I’ve come to such mixed conclusions from the meetings. Some have made me want to do something different from journalism like acting or design, but others have made me want to dive into the journalism field and become a reporter. I’ve realized my desire to act, perform and entertain so much more over the past few weeks, and I’ve also felt scared away from the risky career that journalism is. I enjoy taking risks, but to what extent and in what ways? However, from our meeting with the AP a while back to one of our recent museum visits, I have also realized my desire for the latter.
We recently visited the Newseum. It was fascinating. There were newspapers from the 1800s, all the Pulitzer Prize photographs, a video featuring breaking news over the years, and even a real section of the Berlin wall. The artifacts were intriguing, and I couldn’t help but think about how awesome it’d be to get to be a part of that history — to get to be featured in the Newseum. I learned about a reporter (whose name I can’t remember now, unfortunately) who left his apartment as soon as he saw the first plane hit during 9-11 and ran toward the site. He captured incredible photos of the devastating event, and despite being so close to the buildings, he just kept running forward and capturing the moment. Sadly, he died in action, but his photos have lived on for years. The only reason his images were collected is because his friend and fellow photographer retrieved his camera and materials after it all happened. A sad but incredible story, I thought.

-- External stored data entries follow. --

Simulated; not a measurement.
{"formula": "IrInSn3", "space_group": "Pmma", "property": "optical response and colour of a metal", "method": {"name": "r²SCAN", "program": "dft", "known_error": "In our tests on 21 metals, its reflectance near 633 nm missed the measured one by 4 percentage points in the median, but by 19 to 28 in copper, TiN and AuAl₂, and in an earlier test by 38 in VN."}, "notes": ["The spectrum is that of independent particles, without local fields or spin–orbit coupling. The free electrons' damping isn't calculated, but taken as 0.1 eV. The transitions between bands are smeared by 0.1 eV, and their lifetimes, which would smooth peaks and dips, are left out.", "A reflectance is a flat surface's at normal incidence, and the colour is that of its mirror reflection in daylight. They and ε are means over polarisations. The film is free-standing and has that mean ε, and the sunlight is AM1.5G. The sphere is far smaller than the wavelength, and a value for a range is a mean over photon energy.", "The lowest plasmon is taken as the first energy at which ε₁ rises through zero with an ε₂ under 2, or under 5 if that zero is sharp. The strongest peak of energy loss can lie far higher. Over 8 eV ε₁ often grazes zero, so the plasmon can be many eV wide, and another zero could have counted. Its energy hasn't been tested against measurement.", "The remaining notes are on the crystal's structure and ground state.", "r²SCAN puts grey tin, the reference for Sn, about 0.1 eV per atom too far below white tin, the metal (against the real difference in Mehl et al., arXiv:2010.07168). So a metal's formation energy can be about 0.1 eV too high for each Sn atom, as our fit to measured intermetallics also finds, with a wide scatter. That changes its energy above the hull only where elemental Sn is a competing phase."], "values": {"unscreened_plasma_energy_of_free_electrons_eV": 4.78, "least_unscreened_plasma_energy_over_polarisations_eV": 4.25, "polarisation_of_plasmon_and_onset": "along c", "lowest_plasmon_eV": 14.11, "interband_onset_eV": null, "reflectance_percent": {"450 nm": 53, "550 nm": 56, "633 nm": 55, "650 nm": 54}, "permittivity_at_633_nm": {"ε1": 0.29, "ε2": 23}, "interband_ε2": {"0.5 eV": 49, "0.75 eV": 29, "1 eV": 27, "1.25 eV": 25, "1.5 eV": 21, "2 eV": 23, "3 eV": 14, "5 eV": 8.3}, "colour_CIELAB": {"L*": 79, "a*": -1, "b*": 3, "C*": 3}, "sunlight_absorbed_by_an_opaque_piece_percent": 41, "daylight_through_a_10_nm_film_percent": 22, "width_of_hyperbolic_range_eV": 0.0, "absorption_of_a_small_sphere_in_water_um2_per_um3": {"400 to 700 nm": 14, "700 to 1350 nm": 6.0}, "mean_interband_ε2_from_800_to_2500_nm": 28}, "structure": {"cell": {"a": 8.886, "b": 4.513, "c": 6.098}, "sites": [["Ir", "2e", 0.25, 0, 0.003], ["In", "2f", 0.25, 0.5, 0.7375], ["Sn", "2f", 0.25, 0.5, 0.2604], ["Sn", "4i", 0.0024, 0, 0.7399]], "relaxed_in": "r²SCAN", "starting_structure": "a calculated one from the Alexandria database"}, "ground_state": {"method": "r²SCAN", "program": "dft", "energy_above_hull_meV_per_atom": 116, "magnetic_order": "none"}, "notes_on_the_results": {"notes": ["The free electrons' plasma energy is 4.78 eV (4.3 along a, 4.9 along b and 5.1 along c). The plasmon is given for light polarised along c, where the crystal conducts best. That polarisation's ε₁ first rises through zero at 1.54 eV, but with an ε₂ of 29 that is too damped to count as a plasmon. The lowest zero that is sharp, or has little loss, is the plasmon at 14.11 eV.", "For light polarised along c, the ε₂ of the transitions between bands is already over 1 at 0.3 eV, the lowest energy that is looked at, so no onset is given. A clear window, in which it stays under 1 just above the plasmon, is looked for only where the plasmon lies under 5 eV.", "At 633 nm, by axis, ε is 0.75 + 20i along a, 3.3 + 17i along b and −3.2 + 33i along c. Depending on the polarisation, it reflects 53% along a, 48% along b and 63% along c, a contrast of 15 points.", "The absorption of a small sphere of it in water has no strong, clear peak between 0.5 and 5 eV, but rises to 67 μm² per μm³ by 5 eV. The sphere's plasmon needs ε₁ near −3.5 and a small ε₂.", "From 1.82 eV to 3.67 eV, ε₁ is negative for one polarisation and positive for another, and that is the widest of several such stretches. But to count as hyperbolic it has to be larger in size than ε₂ in both, and no such range is 0.05 eV wide. Within that stretch it comes nearest at 2.04 eV, where ε is 0.33 + 19i along a, 3.2 + 17i along b and −6.2 + 32i along c.", "The remaining notes are on the crystal's structure and ground state.", "Another structure of this formula, one from our own calculations in space group P3_121, lies 66 meV per atom below the crystal."]}, "run_times": {"this_property": ["r²SCAN single point with independent-particle optics (10 atoms, 240 k-points, 120-point k-mesh for the optics, 153 bands, k·p interpolation between the k-points): 3.7 min on 4 vCPUs (Intel Xeon)."]}}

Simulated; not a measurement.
{"formula": "BaFe2AmO5", "space_group": "P4/mmm", "property": "band gap", "method": {"name": "HSE06, without phonons or spin–orbit coupling", "program": "our DFT code", "known_error": "We have no test on such magnets, and in our tests on four magnetic dioxides of actinides HSE06 missed the measured gap by 0.3 eV on average."}, "notes": ["Whether the gap is direct is judged in the zone of the magnetic cell, which is twice as large as the crystal's primitive cell and folds its bands.", "With americium this gap may depend on the code: in our one test, of its diiodide, VASP's was 0.4 eV narrower than our DFT code's.", "HSE06 can hold up moments and open a false gap in a compound that is really a metal, as many with one d electron or a mixed valence are.", "HSE06 with spin–orbit coupling isn't set up here for magnets.", "Spin–orbit coupling, which is left out, splits a partly filled f shell, and may change this gap markedly.", "The remaining notes are on the crystal's structure and ground state.", "Nearly all the compounds of Am from which the hull is built are copies of like elements' compounds, so a missing competing phase is likelier than usual.", "A partly filled 5f shell has several states in r²SCAN, and a calculation can end in one that is up to 0.1 eV per atom above the lowest, with another gap and another ranking of the magnetic orders. In our tests against measurement, r²SCAN bound trivalent americium too weakly, by about 0.8 eV for each Am atom, and tetravalent by 0.4. So it can make americium divalent where it really isn't.", "The ground state's moments on americium are the spins alone, without the orbital moments that spin–orbit coupling brings. In trivalent americium, the usual kind, the orbital moment cancels the spin, so americium may really have no moment.", "r²SCAN puts the filled 5f levels of americium too high and the empty ones too low, which can close a gap.", "r²SCAN+U can choose the wrong magnetic order, or give one to a crystal that really has none."], "caution": "The crystal's structure or ground state is in some doubt; see the notes after the results.", "structure": {"cell": {"a": 3.965, "c": 7.608}, "sites": [["Ba", "1a", 0, 0, 0], ["Fe", "2h", 0.5, 0.5, 0.2657], ["Am", "1b", 0, 0, 0.5], ["O", "1c", 0.5, 0.5, 0], ["O", "4i", 0, 0.5, 0.3057]], "relaxed_in": "r²SCAN+U (U = 2.5 eV on Fe)", "starting_structure": "a calculated one, made by putting other elements into a structure from the Materials Project or the Crystallography Open Database, with its cell estimated from like compounds, by learned potentials and a fit to DFT's volumes"}, "values": {"band_gap_eV": 0.2, "gap_type": "indirect", "least_direct_gap_eV": 0.3, "band_gap_with_spin_orbit_eV": null, "sizes_of_the_largest_moments_within_atomic_spheres_μB": {"Am": 5.54, "Fe": 3.76, "O": 0.2}}, "ground_state": {"method": "r²SCAN+U", "program": "our DFT code", "energy_above_hull_meV_per_atom": 18, "band_gap_eV": 0.0, "band_gap_with_spin_orbit_eV": 0.0, "magnetic_order": "antiferromagnetic"}, "notes_on_the_results": {"notes": ["The remaining notes are on the crystal's structure and ground state.", "The crystal lies 18 meV per atom above another structure of this formula, one built by analogy with a form of BaNdFe₂O₅, in space group Pmma.", "The lowest calculated mixture of competing phases rests on the fitted energy of Fe, with which that metal's compounds are usually off by 0.1 eV for each of its atoms, and seldom by over 0.3. Alloys and other metal-rich compounds of Fe are left out in r²SCAN+U, and one of them might lower the mixture.", "In its magnetic order, a distortion strains the crystal by up to 0.2%, which is averaged out in the structure that is given.", "The crystal comes out as a metal with its U, which suits insulators: a U favours moments, and an order of charges or orbitals that would open a gap can be missed.", "Spin–orbit coupling takes the ground state's density of states at the Fermi level from 0.06 to 0.10 per eV per atom."]}, "run_times": {"this_property": ["Our DFT code, HSE06 single point with band energies, 3 runs (18 atoms, 64 k-points, spin-polarised): from 5.7 min to 20 min (both of those: bands at 1 k-point) on 16 vCPUs (AMD EPYC), summing to 34 min.", "Our DFT code, PBEsol+U single point, 2 runs (18 atoms, 18 k-points, spin-polarised): 24 to 27 s each on 4 vCPUs (AMD EPYC).", "Our DFT code, PBEsol+U search for the lowest filling of the orbitals (18 atoms, 18 k-points, spin-polarised, light settings): 4.3 min on 4 vCPUs (AMD EPYC).", "Together these used 9.5 vCPU-hours."]}}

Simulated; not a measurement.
{"formula": "Tl2SiS3", "space_group": "P-1", "property": "point defect", "of": {"defect": "F on S's site", "site": ["S", "2i", 0.2996, 0.7474, 0.5977]}, "method": {"name": "r²SCAN+rVV10 supercell at one k-point, searched from several starting structures in PBEsol, corrected for its size, and set against HSE06's band edges", "program": "VASP 6.6.1, with our DFT code for the band edges and the permittivity, and pydefect 0.10.1 for the correction"}, "notes": ["Charges from +1 to −1 were calculated, in a supercell of 48 atoms whose images lie 10.7 Å apart. There, at one mean-value k-point, away from Γ, VASP relaxed 13 defect structures with PBEsol, and then, with r²SCAN+rVV10, the best at each charge that the defect held. A relaxation stops, often at its first step in the second functional, once it is predicted to gain under 4 meV more in the first or 8 meV in the second, and that gain is counted. One that runs out of steps may have up to 50 meV left. The size correction (after Kumagai and Oba) uses a static permittivity of 12 to 22 by axis. Of three sites it is on the one that is lowest at a charge of +1, by 0.04 and 0.81 eV in PBEsol. Its other charges were started only there, and on another site its levels may differ.", "Only the nearest neighbours are listed, so longer bonds may be left out. In such a compound of Tl, HSE06's gap may be too wide as well as too narrow, and the levels' depths err with it. The edges' error also passes into the formation energies of charged states, and of those with a shallow or localised carrier.", "The remaining notes are on the crystal's structure and ground state.", "The gap in r²SCAN+rVV10 is typically 20 to 30% too narrow, by our tests.", "With spin–orbit coupling a gap in r²SCAN+rVV10 is usually too narrow, so it needn't be nearer the real one than the gap without."], "caution": "The crystal's structure or ground state is in some doubt; see the notes after the results.", "values": {"host_band_gap_eV": 2.64, "stable_charges": [1, -1], "transition_levels": [{"charges": "+1/-1", "above_valence_band_eV": 2.15, "below_conduction_band_eV": 0.49}], "formation_energy_with_fermi_level_at_valence_band_top_eV": {"+1": -0.92, "-1": 3.38}, "formation_energy_with_fermi_level_in_mid_gap_eV": 0.4, "growth_for_these_energies": {"favours_the_defect": "most", "chemical_potentials_from_elements_at_0_K_eV": {"F": -4.31, "S": -1.33}, "in_equilibrium_with": ["elemental Si", "solid Tl₄SiS₄ from the Materials Project", "solid Tl₂SiF₆ from the Materials Project"]}}, "structure": {"cell": {"a": 6.549, "b": 6.681, "c": 8.328, "alpha": 68.2, "beta": 90.86, "gamma": 68.52}, "sites": [["Tl", "2i", 0.0592, 0.1115, 0.1713], ["Tl", "2i", 0.3112, 0.2574, 0.6098], ["Si", "2i", 0.4538, 0.4318, 0.1789], ["S", "2i", 0.1277, 0.5076, 0.2269], ["S", "2i", 0.2996, 0.7474, 0.5977], ["S", "2i", 0.479, 0.7511, 0.9962]], "relaxed_in": "r²SCAN+rVV10", "starting_structure": "a calculated one from the Materials Project"}, "ground_state": {"method": "r²SCAN+rVV10", "program": "our DFT code", "energy_above_hull_meV_per_atom": 0, "magnetic_order": "none"}, "notes_on_the_results": {"notes": ["Aligned by the mean electrostatic potential, HSE06's valence-band top lies 0.21 eV below r²SCAN+rVV10's, and its conduction-band bottom 0.18 eV above r²SCAN+rVV10's, whose gap is 2.25 eV with the supercell's settings. These values leave out spin–orbit coupling, which narrows the ground state's gap by 0.13 eV. Unless it is said below, a deep level stays put while those edges move, so its depth changes by that edge's shift.", "The level (+1/−1) takes more than one electron at once (negative U), and there the charge 0 lies 0.47 eV higher by a hydrogen-like estimate.", "At a charge of +1, it has 1 Si at 1.63 Å, where S had 1 Si at 2.08 Å, and lies 0.6 Å off the site. At a charge of −1, it has 1 Si at 1.71 Å, where S had 1 Si at 2.08 Å, and lies 1.1 Å off the site.", "F₂ is taken as no richer than at 1000 K and 1 bar, and all else is at 0 K. With the Fermi level less than 0.92 eV above the valence-band top its energy is below zero, so it would form until it had pushed the Fermi level back.", "The remaining notes are on the crystal's structure and ground state.", "Learned potentials relaxed some other structures of this formula and put them higher, and DFT didn't calculate them, so one may still be lower."], "on_the_method": {"known_error": "Twenty donors' levels were 0.15 eV from measured ones on average, but the seven deeper than 0.1 eV were 0.4 off and the worst 1.4; formation energies were 0.5 eV off for Schottky and Frenkel pairs, nearly all in halides, and a like calculation of neutral oxygen vacancies was 0.8 eV off."}}, "run_times": {"this_property": ["Our DFT code, r²SCAN single point (12 atoms, 36 k-points): 9 s on 4 vCPUs (AMD EPYC).", "Our DFT code, r²SCAN single point (12 atoms, 120 k-points): 8 s on 16 vCPUs (AMD EPYC).", "Our DFT code, r²SCAN single point with band energies, 2 runs (12 atoms, 36 k-points): 6 s (bands at 53 k-points) and 10 s (bands at 102 k-points) on 16 vCPUs (AMD EPYC).", "Our DFT code, r²SCAN single point with band energies, 2 runs (12 atoms, 36 k-points): 12 s (bands at 15 k-points) and 16 s (bands at 30 k-points) on 4 vCPUs (AMD EPYC).", "Our DFT code, HSE06 single point with band energies (12 atoms, 36 k-points, bands at 4 k-points): 2.4 min on 16 vCPUs (AMD EPYC).", "Our DFT code, r²SCAN single point with band energies (12 atoms, 60 k-points, bands at 4 k-points): 11 s on 4 vCPUs (AMD EPYC).", "Our DFT code, r²SCAN DFPT Γ-point phonons, permittivity and Born charges with their ground state (12 atoms, 48 k-points, further k-points of its own for the field's response): 44 s on 16 vCPUs (AMD EPYC).", "Our DFT code, r²SCAN DFPT Γ-point phonons with their ground state (12 atoms, 210 k-points): 83 s on 16 vCPUs (AMD EPYC).", "pydefect, finite-size charge corrections, 12 runs: 2 to 3 s each on 4 vCPUs (AMD EPYC), summing to 31 s.", "Its runs, timed or not, include those on the perfect crystal, and any on an element, but not those behind its hull of competing phases."]}}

Now, if I were to become a reporter, my story likely wouldn’t become anything like that, but who knows? I really like the idea of being able to capture an impactful moment in a photo and to spread a message to people through that. I understand the power of photography and think I have what it takes to utilize it. There was a quote in the Pulitzer Prize room that beautifully articulated this:
“If it makes you laugh, if it makes you cry, if it rips out your heart, that’s a good picture.”Pulitzer Prize-winning photographer Eddie Adams
I also stumbled upon this quote that inspired and motivated me (in general):
“I know of no human being who has a better time than an eager and energetic young reporter.”H.L. Mencken, journalist and social critic
So I guess these could be reason enough to continue pursuing journalism. I am eager and energetic, and I already have a drive for the work, so maybe I should become a reporter. I believe, though, that whatever career I go into straight out college will not be the end-all-be-all. With so many passions, goals, and motives stirring inside me, there’s no way that I’ll only have one job for the rest of my life. (I mean, I’m a 7 on the Enneagram test, so if that tells you anything about my personality it’s that I thrive on new and different experiences.) So maybe I will be a reporter, and maybe I will also do something else. I guess we’ll just have to see where God leads me.